Cardano (ADA) continues to trade sideways near a critical long-term support zone. Historical data shows ADA often holds steady for months before sudden upward moves. Traders studying the daily chart believe this familiar pattern could shape ADA’s next direction if key levels hold.
ADA trades near $0.55 — down 27% this month. On the daily chart, the $0.51 level remains a solid support, aligning with the 0.786 Fibonacci retracement zone — an area where ADA has reversed in past cycles.
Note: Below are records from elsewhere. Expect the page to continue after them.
Calculated properties

Li5AsO (Pnma)
functional: a learned potential, on a structure that the potential relaxed and DFT didn't
volume after relaxation with a machine-learning interatomic potential instead of DFT: 12.13 Å³/atom
E_f (MLIP energy and geometry, not DFT-relaxed): -1.334 eV per atom
ML-potential decomposition energy (negative if stable, structure relaxed by the potential and not by DFT): 36 meV atom⁻¹

calcite-type VBO3 (R-3c), transition: Curie
functional: r2SCAN+U fit to orders, Monte Carlo
T_C (energy-mapping method): 57 K
experiment: Curie temperature 32 K (roughly)

Ga2SbP (I-42d)
functional: DFT (r2SCAN)
net magnetic moment μ: 0.00 μ_B/atom

tantalum nickel hydride Ta3NiH4 (P4)
functional: a learned potential, on a structure that the potential relaxed and DFT didn't
volume after relaxation with a machine-learning interatomic potential instead of DFT: 9.15 Å³/atom
E_f (MLIP energy and geometry, not DFT-relaxed): -0.086 eV per atom
ML-potential decomposition energy (negative if stable, structure relaxed by the potential and not by DFT): 104 meV atom⁻¹

copper molybdenum sulfide Cu2Mo2S5 (P-1)
functional: r2SCAN+rVV10
atomic volume: 17.1 Å³/atom

manganese rhodium antimonide MnRh3Sb4 (P2_1)
functional: r2SCAN+rVV10
site magnetic moment (max.): 3.66 μB
μ_0M: 0.00 T
spin polarization ratio at the Fermi energy (absolute value): 0.00 %
energetic preference for ferromagnetism over the lowest-lying alternative ordering: -38 meV per magnetic atom

thortveitite-type Cu2As2O7
functional: r2SCAN+U
modulus of rigidity: 37 GPa
Young's modulus: 99 GPa

Ba3BiIr2O9 (C2/c)
functional: DFT (r2SCAN)
atomic volume: 15.1 Å³/atom
experiment: volume 15.18 Å³/atom (diffraction)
Simulation summary

DFT (r2SCAN) gives LaTiSb2 (lanthanum titanium antimonide) (P4/nmm) a N(E) within ~0.2 eV of E_F of 0.722 states/eV per atom.
MACE-MPA-0 (machine-learned potential) predicts that a neutral Cr_P center (9-fold site) in MgCr6P4 (magnesium chromium phosphide) (P-6m2) (33-atom simulation cell, with respect to the elemental phases) has a formation energy E_f of 2.28 eV.
DFT (r2SCAN) gives a neutral F_i center in CsScHgF6 (cesium scandium mercury fluoride) (P312) (27-atom simulation cell, with respect to the elemental phases) a formation energy E_f of 0.17 eV.
DFT (r2SCAN) gives a slab cut parallel to the (100) plane of Zr-Au-Al compound ZrAu2Al2 (~8 Å thick, outermost Al replaced by Sn) a N(E) within ~0.2 eV of E_F of 0.505 states/eV per atom.
r2SCAN+SOC predicts that Ta2MoSi2 (tantalum molybdenum silicide) (P4/mbm) has a V/N of 15.2 Å³ per atom.
PET-MAD-S 1.6+D3(BJ) (machine-learned potential) gives the (100) surface of BaBiS2F (P4/nmm) (10.3 Å film) a γ_surf of 0.69 J m⁻².
DFT-PBEsol predicts that a neutral v_Pd center (site 1 of 5) in V-Pd-Ga compound VPd14Ga (P4/mmm) (32-atom host supercell) has a N(E) within ~0.4 eV of E_F of 1.127 states/eV per atom.
PET-OMat-S (machine-learned potential) gives a neutral V_Pt center (7-fold site) in Ba-Pt-Pd compound Ba3Pt7Pd2 (C2/m) (36-atom simulation cell, with respect to the elemental phases) a formation energy E_f of 1.55 eV.
hybrid DFT (HSE06) gives an Ir_Nb center in fergusonite lanthanum orthoniobate (1 of 4 replaced) (remark: doubtful) a substitution energy of 9.14 eV.
DFT (r2SCAN) predicts that a Ta_Pb center in galena (lead sulphide) (1 of 16 replaced) (remark: doubtful: the moment doesn't fit the electron count, so bands are partly filled on this k-mesh) has a computed largest eigenvalue gap in the neighborhood of the Fermi level of 1.068 eV and a computed energy gap between occupied and unoccupied states of 0.000 eV. Experimentally, undoped PbS (Fm-3m) has a band gap of 0.41 eV (powder, diffuse reflectance).
MACE-MPA-0 (machine-learned potential) predicts that a neutral Y_Ga center in Y4Ga2O (yttrium gallium oxide) (I4/mmm) (35-atom simulation cell, with respect to the elemental phases) has a formation energy E_f of 3.04 eV.
DFT-PBEsol predicts that Au substituting for Cu (site 3 of 4) in NiCu3 (R-3m) (16.7% Au) has a N(E) within ~0.4 eV of E_F of 0.703 states/eV per atom.
DFT-PBEsol predicts that the (11-20) facet of Gd-Tl compound Gd2Tl (P63/mmc) (film thickness 5.4 Å) has a WF of 3.23 eV.
MS0 predicts that the (100) facet of Rh2LaB2N (I4/mmm) (film thickness 5.8 Å) (remark: doubtful: it includes the strain energy of another functional's geometry) has a γ_surf of 2.03 J m⁻².
hybrid DFT (HSE06) gives AlGa2B2P5 (Cm) a computed largest eigenvalue gap in the neighborhood of the Fermi level of 1.407 eV and a computed energy gap between occupied and unoccupied states of 1.407 eV.
hybrid DFT (HSE06) predicts that the (110) facet of Sc-Ni-Zn compound Sc3NiZn2 (P4/mmm) (film thickness 9.1 Å) (remark: doubtful: it includes the strain energy of another functional's geometry) has a γ_surf of 1.40 J m⁻².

First-principles data

## Li4Sr4Bi3Sb (space group I4mm), +0.75% uniaxial strain along [100]
MVS results
theoretical band gap: 1.37 eV

## Mn2Co4SiGe (space group #123)
MACE-MPA-0 (machine-learned potential) results
energy of formation: -0.35 eV/atom

## BaSrScFeO6 (space group #216)
MACE-MPA-0 (machine-learned potential) results
lowest optical phonon at the zone centre (negative if imaginary): 38.09 cm⁻¹

## SnH2F2 (space group #15), under an applied pressure of 4 GPa
rev-vdW-DF2 results
volume: 10.3 Å³/atom

## Ca3Ag2AsP3 (space group #8)
DFT-PBEsol results
volume: 20.9 Å³/atom

## Ti2NbVO8 (space group #47)
DFT-HSE06 results
net moment: 0.16 μB/atom

## MnCo2Pt9 (space group #123)
PET-OMat-S (machine-learned potential) results
lowest optical phonon at the zone centre (negative if imaginary): 57.47 cm⁻¹

## MgAg2HfSe4 (space group #82)
DFT-PBEsol results
lowest optical phonon at the zone centre (negative if imaginary): 19.77 cm⁻¹

## Ca3ScAu4 (space group #123), -1.5% biaxial strain parallel to (001)
DFT-r2SCAN results
lattice constant a: 3.473 Å
lattice constant c: 14.65 Å
density: 8.957 g/cm³
mean distance to the nearest neighbour: 3.019 Å
shortest distance from Au to its first shell of neighbours: 2.892 Å
longest distance from Au to its first shell of neighbours: 3.183 Å

## AuSb2 (space group #225)
DFT-PBEsol results
theoretical band gap: 0.00 eV
experiment: AuSb2 (Pa-3): band gap 0 eV (a metal, no gap)

## Ta2WAl (space group P4/mmm)
DFT-PBEsol results
density of states within about 0.2 eV of the Fermi level: 0.542 states/eV per atom
mean Fermi velocity: 3.816 10⁵ m/s
shear modulus (Hill average): 91.45 GPa
Young's modulus (Hill average): 239.3 GPa
elastic constant C11: 291.2 GPa
elastic constant C12: 180.8 GPa

## CaPb2S3 (space group I4/mmm)
PET-OMAD-S (machine-learned potential) results
remark: without LO-TO splitting
top optical phonon: 221 cm-1

## CrFe5Ga2 (space group #139)
DFT-PBEsol results
density of states within about 0.2 eV of the Fermi level: 0.940 states/eV per atom
spin polarisation near the Fermi level: 22.57 %
shear modulus (Hill average): 94.24 GPa
Young's modulus (Hill average): 247.8 GPa
elastic constant C11: 387.8 GPa
elastic constant C12: 92.23 GPa

## HgCdSeTe (space group P3m1)
DFT-r2SCAN results
theoretical band gap: 0.00 eV

## Co4Mn3Fe (space group Im-3m)
DFT-PBEsol results
energy of formation: 0.01 eV/atom

## CsRbMg2SbP (space group #164)
DFT-PBEsol results
density: 3.371 g/cm³
mean distance to the nearest neighbour: 3.053 Å
lattice constant a: 4.621 Å
lattice constant c: 22.36 Å
mean distance from the Mg site to its 3 nearest neighbours: 2.668 Å

## RuAuCu4 (space group #47)
DFT (LDA) results
remark: doubtful: it includes the strain energy of another functional's geometry
energy of formation: 0.16 eV/atom

## Mg3Cd3SSe5 (space group #156)
DFT-r2SCAN results
volume: 26.9 Å³/atom

## Ga2AlAsN2 (space group #20)
DFT-PBEsol results
energy of formation: -0.42 eV/atom

## In3GaAl2As6 (space group #8)
vdW-DF-cx results
onset of strong absorption (10 per μm): 1.706 eV
reflectance at 589 nm: 42.56 %
refractive index at 589 nm: 4.282
extinction coefficient at 589 nm: 1.385
refractive index at 193 nm: 0.998
extinction coefficient at 193 nm: 2.402

## Pb8S3Se4Te (space group #123)
PET-OMat-S (machine-learned potential) results
remark: without LO-TO splitting
top optical phonon: 199 cm-1

## Ca3SiN3 (space group #148), same cell size and shape as Sr3SiN3
PBEsol+D3(BJ) results
mean electron mass: 0.68 m_e

## C4H4N6S5 (space group #14)
rVV10 results
theoretical band gap: 0.93 eV

## Hf4NiPd7Sn4 (space group P-43m)
r²SCAN+rVV10 results
density of states within about 0.4 eV of the Fermi level: 0.385 states/eV per atom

| Compound | Space group | System | Method | Electron work function [eV] |
|---|---|---|---|---|
| (101)-oriented In8Zn surface | I4/mmm | 8.2 Å slab | r²SCAN | 4.0 |
| (100)-oriented Pt4Sr2Si3 surface | I-4m2 | 6.2 Å slab | HSEsol | 3.8 |
| (010)-oriented In2ZnBa5 surface | Pbam | 21.2 Å slab | r²SCAN+SOC | 2.1 |
| Ga3Zn6Sr2 | - | thin (10-10)-oriented layer, slab thickness of about 13 Å, surface indexed in the ordered cell | GGA-PBEsol | 3.3 |
| CoIr4 | - | thin (0001)-oriented layer, parent-cubic {111} orientation, thickness of about 11 Å, with replacement of the outermost iridium by ruthenium | GGA-PBEsol | 5.2 |
| CuSr2 | - | thin (110)-oriented layer, thickness: approx. 8 Å | EV93 | 2.2 |
| (110)-oriented ZnRu2W surface | Fm-3m | 4.3 Å slab | HSE | 4.8 |
| WP4 | C2/c | (001) surface, 8.1 Å film | r²SCAN | 5.0 |
| (010)-oriented Sn4NiPd surface | P2_1/c | 13.9 Å slab | HSE03 | 4.2 |
| MnFe2PdNi2 | P4/mmm | (110) surface, 5.5 Å film | BEEF-vdW | 4.7 |
| (11-20)-oriented PdMnS2 surface | R-3m | 7.8 Å slab | GGA-PBEsol | 5.2 |
| MgYbGa4 | P-6m2 | (11-20) surface, 8.7 Å film | r²SCAN | 4.0 |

DFT results

With GGA-PBE, we obtain for IrCu (P-6m2) (remark: without LO-TO splitting) a highest phonon wavenumber at q = 0 (without LO–TO splitting) of 234 1/cm. Calculations on NbCo3 (Pm-3m) (on the lattice of NbRu3) with GGA-PBE yield a net magnetic moment μ of 0.45 μB/atom. In experiments on unstrained NbCo3 (C15, Fd-3m), the saturation moment per atom is 0.128 μB. With GGA-PBEsol, we obtain for InAlO3 (Pm-3m) (at 6 GPa) an a of 3.642 Å, a ρ_calc of 6.522 g/cc, a mean nearest-neighbour (NN) spacing of 1.972 Å, a smallest first-neighbour distance of oxygen of 1.821 Å, a largest O–ligand distance in the first coordination shell of 1.821 Å and a volume strain ε_V of -2.828 %. With GGA-PBEsol, we obtain for TaNbN (P4/nmm) (remark: without LO-TO splitting) a highest phonon wavenumber at q = 0 (without LO–TO splitting) of 586 1/cm. Calculations on HfTiN2 (P4/mmm) (+0.8% uniaxial strain along [110]) with GGA-PBE yield a calculated VBM–CBM gap of 0.00 eV. Calculations on wurtzite SiC (-0.75% biaxial strain in the (0001) plane) with GFN1-xTB (tight binding) (remark: without LO-TO splitting) yield a highest phonon wavenumber at q = 0 (without LO–TO splitting) of 717 1/cm. Experiment gives unstrained SiC (3C (zinc blende), F-43m) a highest zone-centre phonon of 797.5 cm⁻¹ (292 K, FTIR reflectance). Calculations on AlN with GGA-PBE yield a θ_D from the mean sound velocity of 924.9 K. As measured, it has a Debye temperature of 950 K. Calculations on PtPbSeTe (P4/mmm) with r2SCAN meta-GGA yield a density of states N(E) averaged over approximately E_F ± 0.2 eV of 0.416 states/eV per atom and an avg. Fermi velocity v_F of 9.559 10⁵ m/s. With DFT-LDA, we obtain for Ru3Ga (P63/mmc) a largest atomic spin magnetic moment of 0.000 Bohr magnetons. Calculations on MoSeTe (P-6m2) (+1% biaxial strain in the (0001) plane) with PBE+D3(BJ) yield a harmonic mean of the directional hole effective masses of 0.988 m_0, an E(ε) − E(0) of 2.299 meV/atom and an average in-plane stress (tensile positive) of 1.828 GPa. Calculations on GeBi2Sb2S7 (P3m1) with GGA-PBEsol (remark: doubtful: it includes the strain energy of another functional's geometry) yield a formation energy from the elements of -0.36 eV per atom. Calculations on Na5AgTe3 (P-62m) with GGA-PBEsol yield an electron band mass of 0.17 m_0. Calculations on a 2D sheet of CaHCl with r²SCAN+D3(BJ)-ATM+SOC yield a valence band maximum below the vacuum level of 6.70 eV. Calculations on GeSi2N4 (Pm) (at 5 GPa) with GGA-PBE yield a calculated VBM–CBM gap of 3.82 eV. Calculations on Sr2NbSnO6 (P4/mmm) (at 12 GPa) with GGA-PBEsol yield an a of 5.616 Å, a c-axis length of 3.957 Å, a ρ_calc of 6.423 g/cc and a mean nearest-neighbour (NN) spacing of 2.145 Å. Calculations on TiNb3Co8 (P-4m2) with MACE-MPA-0 (machine-learned potential) yield an atomic volume of 12.7 Å^3/atom.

With Relative Strength Index (RSI) near 33, ADA appears technically oversold. However, the price continues to respect a descending trendline stretching back to late 2024. If buyers can force a clear breakout above this line, that would be the first sign of a shift in momentum. To see if this scenario could repeat, it helps to compare how ADA behaved during similar setups in its last cycle.
Historic Wyckoff Pattern Reappears on ADA Chart — Will it Trigger a Breakout?
Looking back, ADA consolidated for about six months from July to December 2020, then surged from around $0.30 to $1.50 — a gain of roughly 400% between January and February 2021. A similar double Wyckoff spring formation now appears near the same retracement zone, showing that buyers continue to defend this area.

If this support stays firm, ADA could move sideways until October 2025 before attempting a larger breakout. Still, ADA price patterns alone do not move the market — so what are large holders doing during this phase?
Recent on-chain data shows mixed behavior. Wallets holding 10 million to 100 million ADA control about 16.2% of supply, slightly higher than before.

In contrast, smaller whale wallets with 1 million to 10 million ADA hold about 15.7%, while mid-sized addresses between 100,000 and 1 million ADA slipped to about 11.8%. This split hints that bigger players remain steady while mid-tier balances have eased. Whether this whale positioning can support another surge depends on whether Cardano’s network activity shows signs of recovery.
Cardano Transaction Volumes and Dev Activity Lag Behind Price Structure
Daily transaction volume sits around 167 million ADA — down about 97% from its December 2024 peak near 7 billion ADA. MVRV ratios hover near 23% on the 2-year view, showing mild paper profits for longer-term holders. Meanwhile, Cardano’s development activity has slowed, with fewer active contributors than six months ago. Without stronger user or developer momentum, rallies often fail to sustain. To check if traders are betting on a move anyway, it helps to look at the derivatives market.

Current derivatives data shows traders remain cautious. Daily derivatives volume is about $892 million, while open interest sits near $719 million. The Binance ADA/USDT long/short ratio stands at 3.2, showing more long accounts, yet the overall market positioning stays balanced. This neutral stance suggests traders wait for stronger signals. Broader macro trends — especially Bitcoin’s market share — often decide when capital shifts from Bitcoin to altcoins like ADA.
Bitcoin Dominance May Guide Next Breakout
Bitcoin dominance (BTC.D) is near 65.8% — its highest this year — with its RSI at about 65.

Historically, when BTC dominance approaches overbought levels, capital sometimes rotates into large-cap altcoins if Bitcoin cools off. If BTC.D peaks soon, ADA and similar coins could benefit — but for now, Cardano still needs a clean trendline break and stronger on-chain momentum, leaving the question open: will ADA repeat its old pattern again?
So, will ADA repeat its pattern? If $0.51 support holds, larger holders stay steady, and Bitcoin dominance softens, ADA could follow its past cycle: an extended sideways phase before a sharp move higher. For now, the chart shows that ADA remains trapped in its range until clear signals — price, network use, and broader market rotation — align again.